YOUR GOAL: Beneath this task is a listing; retype all of it exactly.

§ §

DFT results

| Crystal | Case | Method | Remark | Result |
|---|---|---|---|---|
| an adlayer of HfCp on Hf/N-terminated HfN(100) | 1.03 nm² cell | RPBE//rev-vdW-DF2 | not checked against measurements; the program warned about an electronic state | mean formation energy per adsorbate at 4.9 per nm², against Hf(s), CH4(g) and H2(g) 6.53 eV |
| amorphous InGaZnO4 of low density (4.75 g/cm³) | Ga atom (neighbours O at 1.82, 1.85, 1.88 and 1.96 Å; nearest metal In at 2.94 Å; 2.52 Å from the defect) at interstitial H (charge +1; as a hydroxyl; nearest metals Zn at 2.4 Å, Ga at 2.5 Å, Ga at 2.6 Å, In at 2.8 Å and In at 3.0 Å) | r2SCAN meta-GGA | not checked against measurements; a learned potential made the glass; includes a lasting rearrangement of the glass; without the cell's charged background, about 0.2 eV higher per unit of positive charge; with the core hole its sign may differ | initial-state Ga 1s core-level binding energy shift relative to the Ga average in the defect-free film 0.97 eV; Ga 1s binding energy shift without final-state effects, relative to the same atom in the absence of the defect 0.73 eV |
Simulation summary

compound; case; method; no. of unpaired e⁻ (charge -1); no. of unpaired e⁻ (charge -2); local magnetic moment on the Ti atom in charge state -2, within its PAW sphere [μB]
B-tantalum pentoxide; point defect Ti_Ta; r²SCAN; 0.0; 1; 0.60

r²SCAN gives IrPd2NiGe2 (P-4m2) a volume per atom of 14.5 Å³ per atom.

LDA predicts that TiCu2Al (No. 225) (-1.5% uniaxial strain parallel to [110]) has a volume per atom of 12.8 Å³ per atom. As measured, unstrained TiCu2Al (Fm-3m) has a volume of 13.66 Å³/atom (diffraction).

PET-OMat-S+D3(BJ) (machine-learned potential) predicts that Sr2CdCl6 (No. 162) (P = 1.5 GPa) has a volume per atom of 27.4 Å³ per atom.

LAK predicts that BaSr2SnC (No. 123) has a volume per atom of 32.8 Å³ per atom.

r²SCAN predicts that Rh3Ni2 (No. 12) has a volume per atom of 12.5 Å³ per atom.

LDA gives NbRhSb (No. 216) a volume per atom of 19.0 Å³ per atom.

GGA-PBEsol gives Ba2SrAg (No. 99) a volume per atom of 42.6 Å³ per atom.

HISS gives ZrSc3Ag4Ga4 (No. 12) a volume per atom of 18.6 Å³ per atom.

MACE-MPA-0 (machine-learned potential) predicts that Hg2GeSiSb4 (No. 82) has a volume per atom of 32.3 Å³ per atom.

revTPSS predicts that YAlF6 (Fm-3m) has a volume per atom of 15.9 Å³ per atom.

r2SCAN+D3(BJ)-ATM gives LiYS2 (I41/amd) a volume per atom of 20.3 Å³ per atom.

HISS gives Cd2SnPbAs4 (No. 121) a volume per atom of 28.5 Å³ per atom.

SevenNet-l3i5 (machine-learned potential) gives Mo2Al (P-3m1) a volume per atom of 15.3 Å³ per atom.

HSE06+D3(BJ) gives ZrTaSeTe3 (No. 156) a volume per atom of 24.8 Å³ per atom.

GGA-PBEsol predicts that InGaAl2N4 (C2/m) (at 2.5 GPa) has a volume per atom of 9.6 Å³ per atom.

r²SCAN predicts that FeAl2Si (No. 194) has a volume per atom of 13.1 Å³ per atom.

Simulation summary

Task: estimate the PET-MAD-S 1.6+D3(BJ) (machine-learned potential) result for ordered Sn0.5Ge0.5S0.5Se1.5 (space group Pm).
Answer: energy of formation -0.32 eV per atom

Calculated properties

ilmenite-type MgGeO₃ (R-3, rhombohedral), Ru_Ge defect, 1 out of 8 by DD-r2SCANH (remark: doubtful) → calculated largest spacing between adjacent energy levels near the Fermi level 3.859 eV; vs lab value: undoped MgGeO3 (Pbca): optical gap = 5.68 eV (polycrystal, 295 K, diffuse reflectance)
Hg₃SSe₂ (Cc, monoclinic) by LDA → calculated bandgap 0.00 eV
MoRuAl₄ (010) surface (Cmmm, orthorhombic), 4.2 Å slab by LDA (VWN) (remark: doubtful: it includes the strain energy of another functional's geometry) → surface formation energy 1.41 J m-2
SrHN (110) surface (I4mm, tetragonal), 15.9 Å slab by rev-vdW-DF2 (remark: doubtful: it includes the strain energy of another functional's geometry) → surface formation energy 0.33 J m-2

Simulation summary

At the r2SCAN level, trigonal MoReS₃Se (P3m1) shows a spin polarization P close to the Fermi level of 65.99 % and a largest single-site spin moment (m_max) of 0.779 μB.
At the PBEsol level, Y3CoZn2 (P4/mmm) (at 3 GPa) shows a spin polarization P close to the Fermi level of -11.70 %, a largest single-site spin moment (m_max) of 0.649 μB, a magnetocrystalline anisotropy energy (positive for an easy axis) of 0.006 meV atom⁻¹, a MAE per unit volume (positive for easy-axis anisotropy) of 0.051 MJ/m³ and a μ_orb of the most magnetic element of 0.048 μB.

Compound	Case	Functional	Remark	⁶⁷Zn NMR quadrupolar coupling parameter C_Q [MHz]	Quadrupolar asymmetry parameter ηQ
a-InGaZnO4 model prepared by cooling at 3 K/ps	Zn atom (bonded to 5 O; 3.81 Å from the defect) at an O vacancy holding one H (charge +1; as H on metal; the missing O was bonded to 2 Ga and 1 Zn; nearest metals Ga at 1.7 Å, Zn at 1.8 Å, Ga at 2.1 Å, Zn at 3.6 Å and In at 3.6 Å)	r2SCAN meta-GGA	such values missed their lab check; a learned potential made the glass; includes a lasting rearrangement of the glass	-23.8	0.27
Simulation summary

1. BaMn2Sn2 (I4/mmm), +2.25% shear, axes [100] and [001]: DFT-HSE06 calculated bandgap energy 0.0 eV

| formula | symmetry | system | theory | volume per atom [A^3/atom] |
|---|---|---|---|---|
| In2GaAlN4 | R3m | - | PBEsol+D3 | 13.1 |
| orthorhombic MgSiN2 | Pna21 | +2.4% uniaxial strain along [100] | MACE-MPA-0 (machine-learned potential) | 11.0 |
Computed values

SevenNet-l3i5 (machine-learned potential) predicts that HfTiSbP [P63mc] has an atomic volume of 19 Å³ per atom.

As measured, GaSb (zincblende, F-43m) has a density of 5.62 g/cm³. GGA-PBE predicts that 2H-gallium antimonide has a density of 5.302 g/cm3, an avg. NN distance rNN of 2.687 Å, a lattice constant a of 4.380 Å, a unit-cell parameter c of 7.220 Å and a mean distance d_avg of the 4 nearest atoms from the Ga site of 2.691 Å.

rSCAN predicts that Ag1 Cu1 Si4 Zr2 [P-4m2] has a DOS within ~0.2 eV of EF of 0.379 states/eV per atom.

GW (G0W0 from PBE) gives alpha-cristobalite-like carbon dioxide (-3.6% biaxial strain in the (001) plane, other dimensions held) a calculated E_gap of 9.7 eV.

§ §

RESPONSE TO THIS EXERCISE:
DFT results

| Crystal | Case | Method | Remark | Result |
|---|---|---|---|---|
| an adlayer of HfCp on Hf/N-terminated HfN(100) | 1.03 nm² cell | RPBE//rev-vdW-DF2 | not checked against measurements; the program warned about an electronic state | mean formation energy per adsorbate at 4.9 per nm², against Hf(s), CH4(g) and H2(g) 6.53 eV |
| amorphous InGaZnO4 of low density (4.75 g/cm³) | Ga atom (neighbours O at 1.82, 1.85, 1.88 and 1.96 Å; nearest metal In at 2.94 Å; 2.52 Å from the defect) at interstitial H (charge +1; as a hydroxyl; nearest metals Zn at 2.4 Å, Ga at 2.5 Å, Ga at 2.6 Å, In at 2.8 Å and In at 3.0 Å) | r2SCAN meta-GGA | not checked against measurements; a learned potential made the glass; includes a lasting rearrangement of the glass; without the cell's charged background, about 0.2 eV higher per unit of positive charge; with the core hole its sign may differ | initial-state Ga 1s core-level binding energy shift relative to the Ga average in the defect-free film 0.97 eV; Ga 1s binding energy shift without final-state effects, relative to the same atom in the absence of the defect 0.73 eV |
Simulation summary

compound; case; method; no. of unpaired e⁻ (charge -1); no. of unpaired e⁻ (charge -2); local magnetic moment on the Ti atom in charge state -2, within its PAW sphere [μB]
B-tantalum pentoxide; point defect Ti_Ta; r²SCAN; 0.0; 1; 0.60

r²SCAN gives IrPd2NiGe2 (P-4m2) a volume per atom of 14.5 Å³ per atom.

LDA predicts that TiCu2Al (No. 225) (-1.5% uniaxial strain parallel to [110]) has a volume per atom of 12.8 Å³ per atom. As measured, unstrained TiCu2Al (Fm-3m) has a volume of 13.66 Å³/atom (diffraction).

PET-OMat-S+D3(BJ) (machine-learned potential) predicts that Sr2CdCl6 (No. 162) (P = 1.5 GPa) has a volume per atom of 27.4 Å³ per atom.

LAK predicts that BaSr2SnC (No. 123) has a volume per atom of 32.8 Å³ per atom.

r²SCAN predicts that Rh3Ni2 (No. 12) has a volume per atom of 12.5 Å³ per atom.

LDA gives NbRhSb (No. 216) a volume per atom of 19.0 Å³ per atom.

GGA-PBEsol gives Ba2SrAg (No. 99) a volume per atom of 42.6 Å³ per atom.

HISS gives ZrSc3Ag4Ga4 (No. 12) a volume per atom of 18.6 Å³ per atom.

MACE-MPA-0 (machine-learned potential) predicts that Hg2GeSiSb4 (No. 82) has a volume per atom of 32.3 Å³ per atom.

revTPSS predicts that YAlF6 (Fm-3m) has a volume per atom of 15.9 Å³ per atom.

r2SCAN+D3(BJ)-ATM gives LiYS2 (I41/amd) a volume per atom of 20.3 Å³ per atom.

HISS gives Cd2SnPbAs4 (No. 121) a volume per atom of 28.5 Å³ per atom.

SevenNet-l3i5 (machine-learned potential) gives Mo2Al (P-3m1) a volume per atom of 15.3 Å³ per atom.

HSE06+D3(BJ) gives ZrTaSeTe3 (No. 156) a volume per atom of 24.8 Å³ per atom.

GGA-PBEsol predicts that InGaAl2N4 (C2/m) (at 2.5 GPa) has a volume per atom of 9.6 Å³ per atom.

r²SCAN predicts that FeAl2Si (No. 194) has a volume per atom of 13.1 Å³ per atom.

Simulation summary

Task: estimate the PET-MAD-S 1.6+D3(BJ) (machine-learned potential) result for ordered Sn0.5Ge0.5S0.5Se1.5 (space group Pm).
Answer: energy of formation -0.32 eV per atom

Calculated properties

ilmenite-type MgGeO₃ (R-3, rhombohedral), Ru_Ge defect, 1 out of 8 by DD-r2SCANH (remark: doubtful) → calculated largest spacing between adjacent energy levels near the Fermi level 3.859 eV; vs lab value: undoped MgGeO3 (Pbca): optical gap = 5.68 eV (polycrystal, 295 K, diffuse reflectance)
Hg₃SSe₂ (Cc, monoclinic) by LDA → calculated bandgap 0.00 eV
MoRuAl₄ (010) surface (Cmmm, orthorhombic), 4.2 Å slab by LDA (VWN) (remark: doubtful: it includes the strain energy of another functional's geometry) → surface formation energy 1.41 J m-2
SrHN (110) surface (I4mm, tetragonal), 15.9 Å slab by rev-vdW-DF2 (remark: doubtful: it includes the strain energy of another functional's geometry) → surface formation energy 0.33 J m-2

Simulation summary

At the r2SCAN level, trigonal MoReS₃Se (P3m1) shows a spin polarization P close to the Fermi level of 65.99 % and a largest single-site spin moment (m_max) of 0.779 μB.
At the PBEsol level, Y3CoZn2 (P4/mmm) (at 3 GPa) shows a spin polarization P close to the Fermi level of -11.70 %, a largest single-site spin moment (m_max) of 0.649 μB, a magnetocrystalline anisotropy energy (positive for an easy axis) of 0.006 meV atom⁻¹, a MAE per unit volume (positive for easy-axis anisotropy) of 0.051 MJ/m³ and a μ_orb of the most magnetic element of 0.048 μB.

Compound	Case	Functional	Remark	⁶⁷Zn NMR quadrupolar coupling parameter C_Q [MHz]	Quadrupolar asymmetry parameter ηQ
a-InGaZnO4 model prepared by cooling at 3 K/ps	Zn atom (bonded to 5 O; 3.81 Å from the defect) at an O vacancy holding one H (charge +1; as H on metal; the missing O was bonded to 2 Ga and 1 Zn; nearest metals Ga at 1.7 Å, Zn at 1.8 Å, Ga at 2.1 Å, Zn at 3.6 Å and In at 3.6 Å)	r2SCAN meta-GGA	such values missed their lab check; a learned potential made the glass; includes a lasting rearrangement of the glass	-23.8	0.27
Simulation summary

1. BaMn2Sn2 (I4/mmm), +2.25% shear, axes [100] and [001]: DFT-HSE06 calculated bandgap energy 0.0 eV

| formula | symmetry | system | theory | volume per atom [A^3/atom] |
|---|---|---|---|---|
| In2GaAlN4 | R3m | - | PBEsol+D3 | 13.1 |
| orthorhombic MgSiN2 | Pna21 | +2.4% uniaxial strain along [100] | MACE-MPA-0 (machine-learned potential) | 11.0 |
Computed values

SevenNet-l3i5 (machine-learned potential) predicts that HfTiSbP [P63mc] has an atomic volume of 19 Å³ per atom.

As measured, GaSb (zincblende, F-43m) has a density of 5.62 g/cm³. GGA-PBE predicts that 2H-gallium antimonide has a density of 5.302 g/cm3, an avg. NN distance rNN of 2.687 Å, a lattice constant a of 4.380 Å, a unit-cell parameter c of 7.220 Å and a mean distance d_avg of the 4 nearest atoms from the Ga site of 2.691 Å.

rSCAN predicts that Ag1 Cu1 Si4 Zr2 [P-4m2] has a DOS within ~0.2 eV of EF of 0.379 states/eV per atom.

GW (G0W0 from PBE) gives alpha-cristobalite-like carbon dioxide (-3.6% biaxial strain in the (001) plane, other dimensions held) a calculated E_gap of 9.7 eV.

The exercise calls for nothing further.